One measure of how much more alluring sauvignon blanc is today than it was 20 years ago is that at that time I wrote a column similar in tone to Steinberger’s, dissing sauvignon blanc as confusing and insipid.

I doubt I went about it with the kind of jocularity and fire Steinberger uses in dismissing sauvignon blanc: “Spare me that old chestnut about versatility: It is hardly surprising, given their acute lack of personality, that these smily face wines can accommodate themselves to just about any dish. Water can, too,” he vents. That’s good, really good.

But I think he protests a bit too much, a sure sign he’s being tempted by the flirtatious little tart that is sauvignon blanc, often so athletic, assertive and racy that Steinberger only can blush and sweat when he meets one that truly has something to say, and isn’t shy about speaking up. Who can’t like a wine whose descriptors often run to freshly mown hay, rapier acidity, gooseberry, gunflint, grapefruit, cat pee, spice and lime?

No character? No verve? No brio? That’s not the kind of sauvignon blanc I’ve been drinking in recent years. I’m tempted to round up a bunch of them and ship off a case to Steinberger, who I suspect hasn’t set aside his fondness for powerful and pricey chardonnays long enough to really explore sauvignon blanc.

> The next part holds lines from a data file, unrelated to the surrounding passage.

First-principles data

Formula & Space group & Theory & Resistivity at 300 K (a) [μΩ cm] & Resistivity at 300 K (b) [μΩ cm] & Resistivity at 300 K (c) [μΩ cm] \\
\hline
OTi3Zn & Cmcm & r2SCAN & 23 & 110 & 73 \\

First-principles data

formula & symmetry & method & result \\
\hline
Sr2Co(SeO3)3 & P-1 & hybrid DFT (HSE06) & calculated minimum direct band gap 4.63 eV \\
Gd2YMg3RhIr2 & Amm2 & DFT (r2SCAN) & density of states at the Fermi level with spin-orbit coupling 0.48 per eV per atom \\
DFT results

Crystal	Space group	System	Functional	Work function Φ [eV]
Sr2ScCrAsO3	P4/nmm	(001) surface	r2SCAN	2.81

There are scores of producers doing exciting things with sauvignon blanc these days, including Robert Pecota, Geyser Peak, St. Supery, Kenwood, Kunde and Bogle, all from California, as well as New Zealanders like Lawson’s Dry Hills, Kim Crawford, Kathy Lynskey, Lake Chalice, Saint Clair, Stoneleigh and Nobilo, among others. And don’t overlook sauvignon blancs from other New World wine regions, such as Chile’s Veramonte.

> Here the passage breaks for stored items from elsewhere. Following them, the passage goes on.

Simulation summary

Formula & Symmetry & Case & Theory & Elastic shear modulus [GPa] & Tensile modulus [GPa] \\
\hline
cesium hexabromoniobate(V) & C2/c, No. 15 & - & r2SCAN+rVV10 & 9 & 22 \\
BaAl2O(BO3)2 & C2 & no spin & r²SCAN & 18 & 47 \\
CsCl-type ScAl & - & - & r²SCAN & 47 & 118 \\
Os2TiSi & Fm-3m, No. 225 & - & r²SCAN & 157 & 400 \\
LaMgGa & Imma, No. 74 & without spin polarization & r²SCAN & 34.5 & 85.2 \\
Ti4GeSiC2 & P-6m2, No. 187 & - & r²SCAN & 121 & 294 \\
rubidium sulphide & Pnma, No. 62 & - & r2SCAN+rVV10 & 8 & 21 \\
Te4O11F2 & C2221, No. 20 & - & r²SCAN & 96 & 233 \\
CaBeSi & I41md & - & r²SCAN & 50 & 121 \\
Cr3MnB2 & F222, No. 22 & - & r²SCAN & 190 & 450 \\
elpasolite K2NaRhF6 & - & - & GGA-PBE & 21.7 & 55 \\
Hf3Co4Si4 & Immm, No. 71 & - & GGA-PBE & 107 & 270 \\
CaTa2S4 & Pnnm & - & r²SCAN & 58 & 144 \\
YbZnSn & P63mc, No. 186 & - & r²SCAN & 42.8 & 103 \\
BeCO3 & R3c & - & r2SCAN+rVV10 & 26 & 67 \\
Ti3ZnAl6 & Cmmm, No. 65 & - & r²SCAN & 86 & 208 \\
Rh3Sn & Pm-3m, No. 221 & - & r²SCAN & 73 & 197 \\
ScMgIn & Cmmm, No. 65 & - & r²SCAN & 25 & 66 \\
La8(CN2)11I2 & Imm2, No. 44 & - & r2SCAN+rVV10 & 31 & 83 \\
NaSrTlSn & F-43m, No. 216 & - & r²SCAN & 10.7 & 29 \\
BaMn2Sb2 & I4/mmm, No. 139 & - & r²SCAN & 21 & 53 \\
PaNS & P4/nmm, No. 129 & without spin polarization & r2SCAN+rVV10 & 83 & 213 \\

At the Riverside International Wine Competition a few weeks ago, our panel tasted 24 sauvignon blancs from the 2004 vintage and gave four of them gold medals: Concannon Vineyard 2004 Central Coast Selected Vineyard Sauvignon Blanc ($10), Concannon Vineyard 2004 Monterey County Reserve Sauvignon Blanc ($18), Rancho Zabaco 2004 California Dancing Bull Sauvignon Blanc ($10) and Miramonte Winery 2004 Temecula Private Reserve Sauvingon Blanc ($22). They were varied, vibrant, refreshing and, yes, perfectly at home at the summer table.

Maybe next year the competition’s organizers will invite Steinberger to judge, seating him, of course, on the sauvignon blanc panel. He could come away a changed man, finally professing publicly his love for sauvignon blanc.